## Saturday, December 22, 2012

Many problems in algebra are in the form of words. In order to solve them, we must know how to translate the words into an equation. The key steps in solving a problem are analyzing the problem, forming the equation, solving the equation and checking the result.

Words and phrases can represent different mathematical operations. It's important to be able to translate words and phrases into equations when solving word problems. Here are some common words and phrases and their associated mathematical operation.
• minus, decreased, less than, reduced by: subtraction
• twice, product, multiplied by, times, of: multiplication
• quotient, divided by, ratio, into: division
It's best to try and write the equation as you are reading the problem. Here are some examples and steps to their solutions.

John and Steve have been collecting baseball cards since 2003. They now have accumulated a total of 40,000 cards. If John has 7,500 more cards than Steve, how many cards do each of them have?
First, assign a variable for the number of cards that either John or Steve has.

Let x = number of cards that Steve has. Since John has 7,500 more cards than Steve, he has 7,500 + x cards. Therefore, the number of cards that Steve has + Number of cards that John has = total number of cards. The equation that must be solved then is x + 7,500 + x = 40,000.

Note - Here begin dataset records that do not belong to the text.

Neural-network predictions for real and hypothetical materials:

AlP(100)/SbI3(0001) heterointerface by ML-r²SCAN+rVV10 with HSE06 band edges → valence band step from the substrate to the film 0.75 eV
monoclinic La2BC(40-3) [C2/m] by ML-r²SCAN+rVV10 → workfunction 2.72 eV
α-Mg3N2, point defect H_i by an ML model of the study of a defect (r²SCAN, against HSE06's band edges) (remark: further charges may be stable) → defect formation energy (DFE) with E_F at the center of the band gap, under defect-favoring growth conditions 0.31 eV
orthorhombic ZrAlSi(010) [Cmcm] by ML-DFT (r2SCAN) → E_surf 1.45 J m⁻²
trigonal RbErP2O7 [P3m1] by ML-hybrid DFT (HSE06) (remark: 4f levels left out) → estimated electronic band gap 6.80 eV
cubic MnTe [Fm-3m], at 300 K by ML-r²SCAN+rVV10 → k_L (no isotope scattering) 3.21 W/(m·K)
cubic Hf4Rh7Ga6 [Im-3m] by ML-DFT (r2SCAN) → compression modulus 180 GPa
a-Sb43Se57 (at.%) by ML-r²SCAN+D3 (remark: a learned potential made the glass) → formation energy E_f -0.17 eV per atom
orthorhombic Y4US2 [Cmcm] by ML-DFT (r2SCAN) → bulk resistivity at room temperature 137 μΩ cm
Au in Cu at 500 K by ML-DFT (r2SCAN) → Gibbs free energy of grain boundary segregation -0.33 eV
tetragonal La30CuGe7Au28 [P4/mmm] by ML-DFT (r2SCAN) → compression modulus 73 GPa
Ca3WN3 [Cmcm] by ML-DFT-PBEsol → shear modulus of elasticity 55 GPa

# Surrogate-model predictions for possibly hypothetical materials (not calculations)

| Formula | Functional | Remark | n-SBH [eV] |
|---|---|---|---|
| monolayer PtS2 on Cu(111) | ML-r2SCAN+rVV10 with HSE06 band edges | this method failed a lab check | 1.02 |
| PdBi2–1L phosphorene interface | ML-r2SCAN+rVV10 with HSE06 band edges | this method failed a lab check | 0.33 |
| monolayer PbI2 on Au(111) | ML-r2SCAN+rVV10 with HSE06 band edges | this method failed a lab check | 0.28 |
| RhTe2–1L PtTe2 interface | ML-r2SCAN+rVV10 with HSE06 band edges | this method failed a lab check | 0.74 |
| monolayer WSi2N4 on RhTe2 | ML-r2SCAN+rVV10 with HSE06 band edges | this method failed a lab check | 2.03 |
| monolayer SnS on Mo(111) | ML-r2SCAN+rVV10 with HSE06 band edges | this method failed a lab check | 0.75 |
| monolayer WSe2 on VSe2 | ML-r2SCAN+rVV10 with HSE06 band edges | this method failed a lab check | 1.56 |
| monolayer WS2 on HfTe2 | ML-r2SCAN+rVV10 with HSE06 band edges | this method failed a lab check | 1.06 |
| Al(111)–1L MoSi2N4 interface | ML-r2SCAN+rVV10 with HSE06 band edges | this method failed a lab check | 0.24 |
| Ir(110)–1L HfS2 interface | ML-r2SCAN+rVV10 with HSE06 band edges | this method failed a lab check | 0.60 |
| Ag(111)–1L WSe2 interface | ML-r2SCAN+rVV10 with HSE06 band edges | this method failed a lab check | 0.53 |
| monolayer ZrSe2 on Bi(0001) | ML-r2SCAN+rVV10 with HSE06 band edges | this method failed a lab check | 0.20 |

Estimates, from a fitted model

Columns: ML-estimated fundamental gap [eV]; ML-estimated melting point T_m [K]; ML-estimated highest optical phonon frequency [cm-1]; ML-estimated thermal conductivity [W/(m K)]; ML-estimated shear modulus [GPa]
Li3.9Mn1.1TeO6: 2.9, 1365, 693, 2.6, 56
Zn0.1Cd0.9Br2: 4.4, 773, 194, 1.0, 9
Ni0.12Mg0.88Te: 1.6, 1276, 277, 1.6, 15
Sr0.32Hg0.68Te: 1.1, 997, 154, 0.49, 15
CH6NSnI2.95Cl0.05: 1.2, 502, 2740, 1.0, 5.9
BaPt0.95Hf0.05F6: 3.5, 925, 613, 1.1, 19
Cs2WO3.74Cl2.26: 4.0, 748, 1035, 0.9, 6.9
K1.6Rb0.4In3CsS6: 3.1, 1185, 355, 1.1, 13
Cu2Ge0.6Si0.4S3: 1.9, 1165, 525, 1.5, 34
Ga6GeTe2PbSe10: 1.8, 1070, 310, 0.75, 18
Ga4HgAs4S: 1.1, 1248, 340, 2.8, 37
Mn0.88Cd0.12Ga2Se4: 2.5, 1264, 259, 2.4, 21
Cd3Sb2O8: 2.9, 1594, 746, 3.5, 54
SrI0.08Br1.92 [Fm-3m]: 6.1, 1033, 150, 0.9, 12
Rb3Hf2AsSe11: 1.7, 1005, 299, 0.60, 11
Na2Al2SiO6 [Fdd2]: 6.3, 1457, 1020, 2.7, 43
K6Sc2Sn6Hg9O27: 2.7, 1282, 735, 1.3, 30
Zr0.004In0.04Ga0.036Sn0.95Te: 0.30, 906, 86.9, 1.3, 19
Tl2HgSe4: 1.0, 749, 213, 0.53, 13
Cu3(OI)2: 1.3, 915, 599, 1.8, 14
Rb0.16Cs0.84PbI3: 1.9, 733, 119, 0.24, 6.3
Sr2Al3Ge2H5: 1.1, 974, 1459, 3.3, 33
ZnLa2Se4: 2.0, 1617, 235, 1.1, 28
K0.1Rb0.9LuS2: 4.0, 1883, 285, 2.6, 30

Estimates, from a fitted model

ML-estimated enthalpy of formation [eV/atom]:
lutetium hexaboride: -0.41
Ba2LiMn2HoGe3: -0.57
europous bromide: -2.38
KP3O5 [P2_1/c]: -2.17
MgRh3: -0.23
Ba0.03Pb0.97O1.968 [P4_2/mnm]: -0.99
GdFeS3: -1.45
MgO2: -2.08
FeNi2F7: -2.36
RbCr4FeS8: -0.96
Nb0.85Zr0.15C0.996: -0.77
V3C2: -0.58
La2Te5O13: -1.89
Cs3SnPb3F11: -2.59
C3Au: 0.54
FeTe0.552S0.368: -0.30
SrFeSe2: -1.30
Pt2.4V0.6: -0.24
Y2FeP3O12: -2.94
TeN2 [Pbcn]: 0.69
dicesium tetramolybdate: -2.08
Y5In3: -0.54
KTb2InBr10: -1.84
ZnHgVHO5: -1.62
Nd6V3S14: -1.90
Tl(AgTe)2: -0.16
TiCl5: -1.56
MgCuSn2: -0.14
Mg2Ga2Se7: -0.89
chlorine monofluoride [Cmcm]: -0.50
La2Y2Tl2Te7: -1.39
Si3Pt5: -0.64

Surrogate-model predictions

We ran ML-r²SCAN on tetragonal LaBi(PSe4)2 [I-4m2, no. 119] and found that its largest harvesting figure is 1.4 GPa.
Predictions of a model fitted to DFT for materials that may not exist

Compound; Symmetry; System; Functional; Remark; Result
diyttrium carbide/germanium(001) interface; -; -; ML-r2SCAN; -; specific interface energy γi -1.1 J m⁻²
CsRb2Mg3As3; P-1; -; ML-r2SCAN; -; estimated band gap Eg 1.4 eV
amorphous Co33Al53W14; -; -; ML-r2SCAN; "a learned potential made the glass; the modulus is about 15% above a fully relaxed glass's"; elastic modulus 159 GPa
Cd3Se2S; Cc; Cl-for-Se substitution; ML-r2SCAN+rVV10 with HSE06 band edges; further charges may be stable; (0/+) defect level above the top of the valence band 1.7 eV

Estimates from a network trained on simulations for real and hypothetical materials

When largely disordered AlPd on a-ZrO$_2$ is calculated with ML-DFT (r2SCAN) (remark: a learned potential made the glass), the unrelaxed W$_{sep}$ is 2.19 J/m^2.
We ran ML-DFT (r2SCAN) on orthorhombic GdAuAg$_2$ [Cmcm, No. 63] and found that its enthalpy of formation is -0.43 eV per atom.
When a single silicon impurity atom in cubic elemental magnesium [Fm-3m, No. 225] is calculated with ML-DFT (r2SCAN), the solution energy relative to the elemental solute is 0.09 eV.
We ran ML-hybrid DFT (HSE06) on rhombohedral yttrium cyanamide (11-23) [R-3c, No. 167] (from the bulk band edges) and found that its IP is 7.27 eV.
We ran ML-DFT (r2SCAN) on Mg2NF [I41/amd] and found that its static k value is 11.5.
When SrSiO$_3$(11-1) [C2/c] covered by Pd$_3$Te$_2$(010) [Cmcm] is calculated with ML-r2SCAN+rVV10 with HSE06 band edges (remark: this method failed a lab check), the E$_c$ − E$_F$ at the interface is 2.58 eV.
When amorphous germanium-silicon-tellurium-selenium (31 at.% Ge, 8 at.% Si, 14 at.% Te and 47 at.% Se) is calculated with ML-r2SCAN+D3 (remark: a learned potential made the glass), the formation energy E$_f$ is -0.16 eV per atom.
When triclinic Hg$_2$Cd$_3$SeO$_4$ (101) [P-1, No. 2] (from the bulk band edges) is calculated with ML-r2SCAN+rVV10, the IP is 5.60 eV.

ML-DFT-r2SCAN gives Hf2Ta3Ti3Co4 (space group Fmm2) a plasma frequency of 2.39 eV.

ML-DFT-r2SCAN gives Zr3PdPt2Zn2Al (space group P6_3/mmc) an elastic shear modulus of 56 GPa.

ML-r2SCAN and r2SCAN+rVV10 predicts that Cs5SnBiP2 (space group P2_1/c) has an electronic dielectric constant of 6.65.

ML-DFT-r2SCAN gives BiGeSe (110) (space group P2_13) an O adsorption energy (r2SCAN) of 0.41 eV.

ML-DFT-r2SCAN gives BaCa2MgSi2O8 (space group P-3) a m_h* of 5.1 mₑ.

ML-DFT-r2SCAN predicts that Y8C3OS4 (01-18) (space group R-3m) has a vacuum work function of 2.38 eV.

ML-DFT-r2SCAN gives Nb5Ru4B (space group C2/m) an elastic shear modulus of 93 GPa.

ML-DFT-r2SCAN predicts that the Si–Zr antisite pair in Ta2Zr3Si (space group P6_3/mmc) (charge: 0) has a ΔE for site exchange of a nearby atom pair of 1.61 eV.

ML-r2SCAN+rVV10 predicts that CdAlSbSe (space group Pmn2_1) has an isotope-pure κ_ph at T = 300 K, averaged over directions (BTE, r2SCAN) of 6.4 W m-1 K-1.

ML-DFT-r2SCAN gives the crystalline Zr3Ta–a-HfO2 interface, interfacial oxygen 4.5 nm⁻² (remark: a learned potential made the glass) an ideal work of separation with unrelaxed surfaces of 3.45 J/m2.

ML-r2SCAN+rVV10 with HSE06 band edges gives 1L-arsenene/IrO2(110) (remark: this method failed a lab check) a barrier height Φ_Bn of 0.66 eV.

ML-r2SCAN+rVV10 predicts that Ir(100) deposited on Cu2HgSiTe4(001) (remark: this method failed a lab check) has an interface separation energy of 2.52 J/m2.

ML-DFT-r2SCAN gives Nb11Ge4Ga9 (010) (space group Cmmm) a surface energy of 1.59 J/m2.

ML-DFT-r2SCAN predicts that RuAl14 (space group P42/mnm) has a plasma frequency of 4.47 eV.

ML-DFT-HSE06 predicts that Se at the S position in CaB4S7 (space group Pmn2_1) (remark: further charges may be stable) has a (1-/0) acceptor level above the valence band of 3.27 eV.

ML-r2SCAN+rVV10 predicts that Hf(0001) deposited on CuInS2(101) (remark: this method failed a lab check) has an interface separation energy of 3.09 J/m2.

ML-DFT-HSE06 gives Y2TaGeBiO9 (space group P312) a predicted energy band gap of 4.26 eV.

ML-DFT-r2SCAN predicts that Sc12GeO20 (130) (space group I-4) has a valence band maximum below the vacuum level of 6.06 eV.

ML-DFT-r2SCAN predicts that amorphous In46Y31Ag23 oxide (remark: a learned potential made the glass) has a zero-frequency dielectric constant of 17.3.

ML-DFT-HSE06 gives Tl2AgSbF6 (321) (space group Fm-3m) (from the bulk band edges) a valence band maximum below the vacuum level of 5.84 eV.

ML-DFT-r2SCAN gives CaGa2O4 (space group P1) an α_V/3 at 300 K of 6.8 ppm/°C.

ML-DFT-r2SCAN predicts that a neutral Hf-site vacancy in DyHfSi (space group P4/nmm) (Hf-rich) has a formation energy E_f of 2.82 eV.

ML-r2SCAN+rVV10 gives amorphous Sb73B27 oxynitride with 90% N (remark: a learned potential made the glass) a tensile modulus of 60 GPa.

ML-r2SCAN+rVV10 with HSE06 band edges gives Fm-3m Pt(111) on P-4m2 InGaSb2(001) [zincblende (100)] (remark: this method failed a lab check) a barrier height Φ_Bn of 0.09 eV.

ML-HSE06 on a learned potential's paths gives migration of the Cd vacancy in Zn2CdS3 (space group Cc) (ion charge: 2, path: the easiest) a diffusion barrier of 1.05 eV.

ML-DFT-r2SCAN gives Sr2ZnO3 (10-12) (space group P-3m1) (from the bulk band edges) a valence band maximum below the vacuum level of 4.01 eV.

ML-HSE06, on the structure from r2SCAN predicts that Eu2O3 (space group Ia-3) has an optical dielectric constant ε_∞ calculated with HSE06 of 3.93.

ML-DFT-r2SCAN gives Ba2Pd6NiB (space group C2) an elastic shear modulus of 29.6 GPa.

ML-DFT-HSE06 gives C10H22N4O8 (space group P1) a predicted energy band gap of 5.59 eV.

ML-r2SCAN+rVV10 predicts that amorphous Sn19As6Te32S43 (remark: a learned potential made the glass) has a material density of 4.56 g/cm^3.

ML-r2SCAN+rVV10 gives PaHSeBr (space group R3m) a bulk modulus B_0 of 33.0 GPa.

ML-DFT-r2SCAN predicts that V3Sn deposited on Ga2AsP(001) has an interfacial energy γ of 0.44 J/m2.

Here's another example which can be applied to real life. Suppose you wish to decide between two long distance phone plans. The first plan is \$0.20 for the first minute, \$0.07 for each additional minute. The second plan is \$0.15 for the first minute and \$0.10 for each additional minute. How many minutes must you talk for the first plan to be cheaper than the second plan?

For the first plan, let m = total minutes. Therefore, the cost for first minute plus cost for each additional minute is 0.20 + 0.07(m - 1).

For the second plan, the cost for first minute plus cost for each additional minute is 0.15 + 0.10(m - 1). We set equations equal to each other and solve for m to see how many minutes will the cost be equal.

Suppose a school wants to have an enclosed rectangular playground and has enough money in the budget to afford 550 feet of fencing. If the length is to be 125 feet longer than the width, what are the dimensions of the fence that encloses the playground?

Let W = width of the fence. The length is W + 125, therefore 2 times the length + 2 times the width = 550. The equation we must solve is 2(W + 125) + 2W = 550. Once we get a value for W, substitute back into the equation to solve for the length.

The important thing to remember is to analyze the problem, assign variable, set up equations which make sense in the context of the problem and check solutions. Be sure to try and write the equation as you are reading the problem.